Every once in a while in the Port Phillip Publishing office, the entire editorial group get together to talk about whatever big investment idea they’ve been individually researching.
Preferably something off the radar.
The idea is to critically test the validity of the idea with a bit of scrutiny, while at the same time throwing some ideas out to the rest of the group.
There’s usually about eight of us in the room, plus around four people phoning in from further afield.
One by one we divulge our pet projects.
I admit, some of the ideas put out there are pretty left field. The range of investing opinions stretches from ‘a coming depression’ to ‘a resurgent China boom …’
But that’s the idea of the pow-wow.
You don’t have to agree with all of it. Or any of it! But it’s a good intellectual exercise, and a way to let others spot the gaps in your own thinking.
Last September at one of these meetings, one of my colleagues threw out an idea that immediately resonated with me.
It was to do with oil. A commodity that could be the story of 2018.
And boy oh boy has he proven to be correct so far…
Oil’s stealthy rise
Some of you will have read Greg Canavan’s work over the years.
I’d best describe it as a ‘strong opinions, weakly held’ methodology.
In other words, he has well thought out ideas, but he always admits he could be wrong and therefore is quick to make sure the price action agrees with his hypothesis as whatever story he is following plays out.
In September’s meeting, Greg put forward a bullish argument about oil for 2018. To say it was compelling is an understatement.
I’ve been following the price action on oil closely myself and so far, it’s playing out perfectly.
Check out this monthly chart of oil:
Source: Incredible Charts
[Click to enlarge]
The price hit a three year high this month and is up around 40% from when Greg first started talking about his research.
Now at the time Greg’s idea was so good, we started promoting it last year. But to be honest the response from our readers was generally underwhelming.
The sad fact is that when an investment opportunity is unloved, un-hyped and generally off the mainstream radar, no one wants to know.
But the reality is that it’s unloved sectors where you can frequently make the biggest returns.
The rise in oil has corresponded with a fall in the US dollar. As discussed yesterday the US dollar weakness is more than likely to remain throughout 2018.
And that’s longer-term bullish for not just oil, but for all commodities. And in turn the Aussie economy, which relies on strong commodity prices.
Have you missed the boat on oil?
Anyway, I asked Greg, given the run since his perfectly timed call in September, if the oil opportunity was still there for investors.

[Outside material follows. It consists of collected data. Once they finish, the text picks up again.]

{"formula": "titanium vanadium carbide Ti₂VC₃", "sg": "Immm", "case": "(100) in-plane biaxial strain of -1%", "xc": "PBEsol", "V/N [A^3/atom]": 9.3}
{"formula": "Ga₂NAs", "sg": "P3m1", "xc": "PBEsol", "V/N [A^3/atom]": 16.6}
{"formula": "WMoS₂Se₂", "sg": "P-6m2", "case": "under an applied pressure of 2 GPa", "xc": "optB88-vdW", "V/N [A^3/atom]": 19.1}
{"formula": "SrHfCu10", "sg": "P6/mmm", "case": "+0.75% biaxial strain in the (10-10) plane", "xc": "LDA", "V/N [A^3/atom]": 13.6}
{"formula": "magnesium cadmium sulfide MgCd₃S₄", "sg": "Amm2", "xc": "PET-MAD-S 1.6 (machine-learned potential)", "V/N [A^3/atom]": 24.7}
{"formula": "lanthanum tantalate", "sg": "C2/c", "xc": "PET-OMAD-S (machine-learned potential)", "V/N [A^3/atom]": 13.9, "experiment": "LaTaO4 (Cmc21): volume 13.70 Å³/atom (diffraction)"}
{"formula": "Pd", "sg": "Fm-3m", "xc": "r2SCAN", "V/N [A^3/atom]": 14.9, "experiment": "volume 14.75 Å³/atom (diffraction)"}
{"formula": "Cs4MnNi3F12", "sg": "R-3m", "xc": "r2SCAN", "V/N [A^3/atom]": 16.1}
{"formula": "TmGdFe2Ni8", "sg": "Pmm2", "xc": "PBE+U", "V/N [A^3/atom]": 13.8}
{"formula": "Co₄BC", "sg": "I422", "case": "spin-restricted", "xc": "LDA", "V/N [A^3/atom]": 8.0}
{"formula": "AlB2-type ScB2", "sg": "P6/mmm", "xc": "WC", "V/N [A^3/atom]": 9.8, "experiment": "volume 10.08 Å³/atom (diffraction)"}
{"formula": "gallium aluminum nitride GaAlN₂", "sg": "P3m1", "case": "uniaxial strain ε = -2.25% along [11-20]", "xc": "LDA", "V/N [A^3/atom]": 10.6}
{"formula": "InGa6Sb7", "sg": "R3m", "case": "-2% uniaxial strain along [11-20]", "xc": "PET-OMAD-S (machine-learned potential)", "V/N [A^3/atom]": 29.1}
{"formula": "rutile zinc fluoride", "sg": "P4₂/mnm", "xc": "PET-OMat-S (machine-learned potential)", "V/N [A^3/atom]": 12.2, "experiment": "volume 11.56 Å³/atom (diffraction)"}
{"formula": "LaZrNO₂", "sg": "Pmma", "xc": "PBE", "V/N [A^3/atom]": 14.6}
{"formula": "Mg2CdCu3O6", "sg": "P3m1", "xc": "PET-OMat-S (machine-learned potential)", "V/N [A^3/atom]": 10.3}
{"formula": "zinc-blende gallium bismuthide", "sg": "F-43m", "case": "uniaxial strain ε = +0.8% along [001]", "xc": "PET-OMat-S (machine-learned potential)", "V/N [A^3/atom]": 34.0}
{"formula": "tantalum niobium phosphide TaNbP₂", "sg": "Pmm2", "case": "Pmm2 chemical order, 12% hetero-pairs", "xc": "r2SCAN", "V/N [A^3/atom]": 15.8}
{"formula": "chromium tantalum carbide CrTaC₂", "sg": "P4/mmm", "xc": "LDA", "remark": "doubtful", "V/N [A^3/atom]": 9.7}
{"formula": "A15 triniobium aluminide", "sg": "Pm-3n", "xc": "WC", "V/N [A^3/atom]": 17.1}
{"formula": "SmMn₁₆Co₁₂ intermetallic", "sg": "I-43m", "xc": "PBE", "V/N [A^3/atom]": 11.5}
{"formula": "cristobalite-type boron arsenate", "case": "(001) in-plane biaxial strain of -1.5%", "xc": "PBE+D3(BJ)", "V/N [A^3/atom]": 11.3, "experiment": "unstrained BAsO4 (I-4): volume 11.26 Å³/atom (diffraction)"}
{"formula": "LuAuSn", "sg": "F-43m", "case": "at 1 GPa", "xc": "r2SCAN", "V/N [A^3/atom]": 23.8, "experiment": "LuAuSn (F-43m) at ambient pressure: volume 23.58 Å³/atom (diffraction)"}
{"formula": "lead calcium zirconium oxide PbCaZr₂O₆", "sg": "P4/mmm", "xc": "LAK", "V/N [A^3/atom]": 14.5}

Computed values

- Ta$_4$AlC$_3$ MAX phase: B3LYP elastic tensor component C$_{33}$ 361 GPa, elastic tensor component C$_{44}$ 172 GPa, elastic tensor component C$_{66}$ 139 GPa
- NaOsO3 in Pnma: optB88-vdW elastic tensor component C$_{33}$ 253 GPa, elastic tensor component C$_{44}$ 65.9 GPa, elastic tensor component C$_{66}$ 72.4 GPa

{"formula": "amorphous SiO2 sandwiched between TaN(001) electrodes with 4.0 additional O atoms/nm²", "case": "Si atom (bonded to 4 O at 1.60 to 1.63 Å; 5.4 Å into the amorphous SiO2 from the electrode's outer plane) in a stack", "xc": "LAK ΔSCF on r²SCAN geometries", "remark": "atoms' shifts narrowly missed their lab check; one small model of the interface; the shift's zero is unsure by a few tenths of an eV; the frozen core made Si's shifts 12% too large in test molecules", "core-level Si 2p binding-energy shift (relative to the mean line 3 to 5.5 Å from the metal in the amorphous SiO2) [eV]": -0.06}
{"formula": "polar Pca2_1 Hf0.5Zr0.5O2(001) slab between the (110) faces of two tungsten electrodes shorted together", "case": "8 cation layers thick, ordered alloy, bcc W strained to match the film, abrupt single-domain model, polarization referenced to cubic fluorite, top interface with all outermost cations replaced by Al and 1/2 O removed per outermost cation, polarization pointing away from that interface", "xc": "r²SCAN+rVV10", "remark": "the same calculation in HSE06 missed its lab check", "electron barrier (interface that the polarization points away from) [eV]": 2.42, "electron barrier (interface that the polarization points toward) [eV]": 2.00, "hole barrier (interface that the polarization points away from) [eV]": 2.22, "hole barrier (interface that the polarization points toward) [eV]": 2.64}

[GW (G₀W₀@HSE06)] In3AlO6 (space group P-6m2), under uniaxial strain of +1.6% in the [11-20] direction, other dimensions fixed: theoretical bandgap = 3.20 eV
[DFT-r2SCAN] Ta2Pd (space group P4/nmm) (remark: without LO-TO splitting): ω_max(Γ) = 191 1/cm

formula; method; remark; result
vanadium on W's site beside an adatom of H in free-standing monolayer 2H-WSe2; rev-vdW-DF2; "the same atoms are lower as another defect; a lower bound, as the guest's own compounds aren't counted; not checked against measurements"; "W-rich neutral formation energy relative to bcc V for V and gas-phase H2 for H 0.39 eV; Se-rich neutral formation energy relative to bcc V for V and gas-phase H2 for H -1.09 eV"
vanadium on Mo's site beside O on S's site in free-standing monolayer 2H-MoS2; rev-vdW-DF2; not checked against measurements; formation energy when neutral (from bcc V, O2 gas, bcc Mo and α-S) -1.25 eV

Simulation summary

We ran PW91 on Ba2ZrPbO6 in P4/mmm (+3% uniaxial strain along [001]) and found that its atomic volume is 16.2 Å³/atom.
Simulation summary

According to the study of a defect in HSE06 (with r2SCAN's lattice and size correction), a zirconium atom occupying an aluminum lattice site in BiAl₂As [No. 122] has a defect's deepest level by HSE06, from the nearer band edge of 0.48 eV and a Zr's donor level below the conduction-band bottom, by HSE06 of 0.48 eV.

According to a hydrogen-like model (on r2SCAN's band mass), a strontium atom occupying a sodium lattice site in IrCaNaH₆ [No. 216] (remark: a hydrogen-like estimate) has a defect's deepest level by HSE06, from the nearer band edge of 0.11 eV and a dopant donor level below the conduction-band bottom, by HSE06 of 0.11 eV.

At the the study of a defect in HSE06 (with r2SCAN+rVV10's lattice and size correction) level, interstitial Co in Ag2HgSiSe4 [I-42m] shows a defect's deepest level by HSE06, from the nearer band edge of 0.25 eV.

At the a hydrogen-like model (on r2SCAN's band mass) level, an aluminum atom occupying a magnesium lattice site in ordered Mg₀.₅Zn₀.₅O [No. 156] (remark: a hydrogen-like estimate) shows a defect's deepest level by HSE06, from the nearer band edge of 0.08 eV and a Al's donor level below the conduction-band bottom, by HSE06 of 0.08 eV.

According to the study of a defect in HSE06 (with r2SCAN's lattice and size correction), a calcium atom occupying a sodium lattice site in IrBaNaH₆ [No. 216] has a defect's deepest level by HSE06, from the nearer band edge of 0.21 eV and a dopant donor level below the conduction-band bottom, by HSE06 of 0.21 eV.

At the the study of a defect in HSE06 (with r2SCAN's lattice and size correction) level, the aluminum interstitial in monoclinic Nb₂SrO₆ shows a defect's deepest level by HSE06, from the nearer band edge of 0.76 eV.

Here’s what he had to say:
‘As you know, I’ve been bullish on oil for a while now. But at around US$70 a barrel, I think it’s much closer to fair value than what it was when I was recommending oil and gas plays back in August/September last year.
‘The charts suggest a short-term top might be in.
‘But keep in mind the upward trend is now well established. Markets tend to go from undervalued to overvalued. We’re not there yet with oil. Sure, the market should correct over the next few weeks or months.
‘But the trend should also continue. So assuming there is a pullback, I’d expect to see oil prices go on to make new highs above US$70 a barrel.’
Greg’s been bang on with oil so far. So, I’m listening to him carefully here.
The oil price is always affected by two things. Economic growth and the value of the dollar.
Despite the recent charge from the renewable energy industry, perhaps the death of oil has been greatly exaggerated?
Other analysts are now joining Greg’s view.
After three years of gloom, the $100 number is finally starting to resurface in the forecasts of market analysts.
Bloomberg analyst Julian Less noted yesterday that ‘a slump in new production outside the U.S. shale patch in 2019 could help to send Brent crude briefly back above $100 a barrel next year, according to London-based consultancy Energy Aspects.’
The International Energy Agency also has a 100 number in its latest outlook, published Friday.
It sees global demand exceeding 100 million barrels a day for the first time in the fourth quarter of this year.
If they are all right, any near term pullback could be a great buying opportunity for ready investors.